B Torricelli's Theorem: Speed of Fluid & Height of Opening

[tomas123]

Torricelli's theorem relates the speed of a fluid exiting an opening in a reservoir to the height of the opening relative to the top of the reservoir... V=√2gh https://en.wikipedia.org/wiki/Torricelli's_law

As seen in the wiki-link provided, the equation is essentially a Bernoulli's equation problem. My question is why the pressure at the opening where the fluid flows out is set as atmospheric pressure? Whenever you do a typical nozzle problem to find the speed in which a fluid exits a nozzle, you use the pressure on the inside of the nozzle, i.e. not atmospheric pressure. Why is this different?

 

[russ_watters]

Could you give an example of such a problem? I would think it would be typical to use atmospheric pressure as the exit pressure - I don't see how it could be any other pressure.

You aren't referring to a converging-diverging nozzle (like a rocket engine), are you? Totally different.

 

[tomas123]

Assuming P_atm is correct to use, for a horisontal pipe with an opening to the atmosphere we would have: V₁²/2 + P₁/ρ = V₂²/2 + P_atm/ρ

where 1 = somewhere downstream and 2 = directly outside the pipe

If we assume the pipe has a constant area, the continuity equation gives us V₁ = V₂, leaving us with P₁ = P_atm which in most cases isn't true.

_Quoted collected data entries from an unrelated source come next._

Formula & Space group & Method & Result \\
\hline
dilithium molybdate & P63, No. 173 & PBE & magnetic moment 0.0 Bohr magnetons per atom \\
GdFeB2 & Pnma, No. 62 & r2SCAN & ρ_calc 8.23 g/cc; cohesive energy of the solid 5.64 eV per atom; density of states at the Fermi energy 0.15 per eV per atom \\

Simulation summary

Br$_{7}$Cd$_{4}$I (space group Pm) / MS-PBEl (remark: doubtful: it includes the strain energy of another functional's geometry) / energy of mixing from CdBr2 and CdI2 in the R-3m structure 2.770 meV/atom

Bi₂Ba₆Te₃O₁₈(001) surface (Immm, no. 71), top layer 2 O, then BiTeO₂ by r2SCAN => shift of the outer O atoms toward the vacuum, relative to the slab midplane -0.32 Å
K₂SnCl₄·H₂O(001) surface (Pnma, no. 62), top layer 2 Cl, then 2 K by r2SCAN => shift of the outer Cl atoms toward the vacuum, relative to the slab midplane -0.01 Å
Sn₄CaTe₅(110) surface (I4/mmm, no. 139), top layer Sn4CaTe5, then Sn4CaTe5 by r2SCAN+rVV10 => shift of the outer Ca atoms toward the vacuum, relative to the slab midplane -0.11 Å, shift of the outer Sn atoms toward the vacuum, relative to the slab midplane -0.14 Å, shift of the outer Te atoms toward the vacuum, relative to the slab midplane 0.00 Å
BaBi₆O₂₀P₄(001) surface (P1̄, no. 2), top layer Bi, then O by r2SCAN => shift of the outer Bi atoms toward the vacuum, relative to the slab midplane -0.31 Å
ZrY₄N₅(110) surface (I4/m, no. 87), top layer Y, then N by r2SCAN => shift of the outer Y atoms toward the vacuum, relative to the slab midplane -0.11 Å
Al₇Au₃Nd(101̄1) surface (R3̄c, no. 167), top layer half a layer of AuAl, then Al, Al, AuAl and Nd by r2SCAN => shift of the outer Al atoms toward the vacuum, relative to the slab midplane -0.26 Å, shift of the outer Au atoms toward the vacuum, relative to the slab midplane -0.21 Å
Nb₃MnS₆(101̄0) surface (P6₃22, no. 182), top layer half a layer of Nb₂S₄, then MnNb₂S₄ by r2SCAN => shift of the outer S atoms toward the vacuum, relative to the slab midplane -0.01 Å, shift of the outer Nb atoms toward the vacuum, relative to the slab midplane -0.33 Å
InPd₂Ca₂(110) surface (C2/c, no. 15), top layer half a layer of Ca, then Pd by r2SCAN => shift of the outer Ca atoms toward the vacuum, relative to the slab midplane -0.27 Å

Calculated properties

According to r2SCAN, the (010) surface of CsH2N (P21/m) (10.4 Å film) has an ionisation energy of 3.02 eV. At the r2SCAN level, a Sc2ZrGa2(100) slab (P4/mbm, No. 127) (11.4 Å film) shows a γ_surf of 1.72 J m⁻². According to N12, ordered Ta0.5Nb1.5Ga (Amm2, No. 38) has a formation energy from the elements of -0.25 eV atom⁻¹. According to HISS, LaAg4Zn8 (C2/m, No. 12) has a D(E) averaged from about 0.4 eV below to about 0.4 eV above EF of 0.390 states/eV per atom.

Calculated properties

Formula  Symmetry  Case  Functional  Remark  DOS within ~0.4 eV of EF [states/eV per atom]
Hg  P6/mmm  neutral O interstitial, 27-atom cell  PBEsol  -  0.286
PtIrMo6  Pm-3, no. 200  substitutional Pb impurity at the Pt site (PbPt), 1 in 4  r²SCAN  doubtful: the average over energy may be far from the value at the Fermi level itself, and can even change the other way  0.987
A15 Ta3Ge  -  neutral Ge vacancy (VGe), 32-atom cell  r²SCAN  -  0.920
B2 AlSc  Pm-3m, no. 221  substitutional In impurity at the Al site (InAl), 1 in 16  RPBE  -  0.521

1. InGaZnO4 quenched into the amorphous state at 270 K ps⁻¹, In atom (bonded to 5 O; to 6 O without the defect; 3.96 Å from the defect) at an O vacancy holding one H (charge -1; as H on metal; the missing O was bonded to 2 In and 1 Ga; nearest metals Zn at 1.7 Å, In at 2.0 Å, In at 2.5 Å, Zn at 3.0 Å and Ga at 3.5 Å): LAK on r²SCAN geometries (remark: such values missed their lab check, which had only other elements; a learned potential made the glass; it may ionize in a larger cell; metals trap two of the electrons, and in HSE06 such forms are almost never as stable as charge +1) C_Q (e²qQ/h) of ¹¹⁵In -111 MHz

I'm obviously misunderstanding something.. It's been a long time since I've done problems like these.

 

[gleem]

If you to suspend small but visible particles in the tank so that you could see the motion of the fluid at the level of the orifice what would you observe?

 

[russ_watters]

For a theoretical pipe with no friction, the pressure does indeed need to be constant along its length. For a real pipe, with friction, there is a gradient ending at atmospheric pressure at the discharge.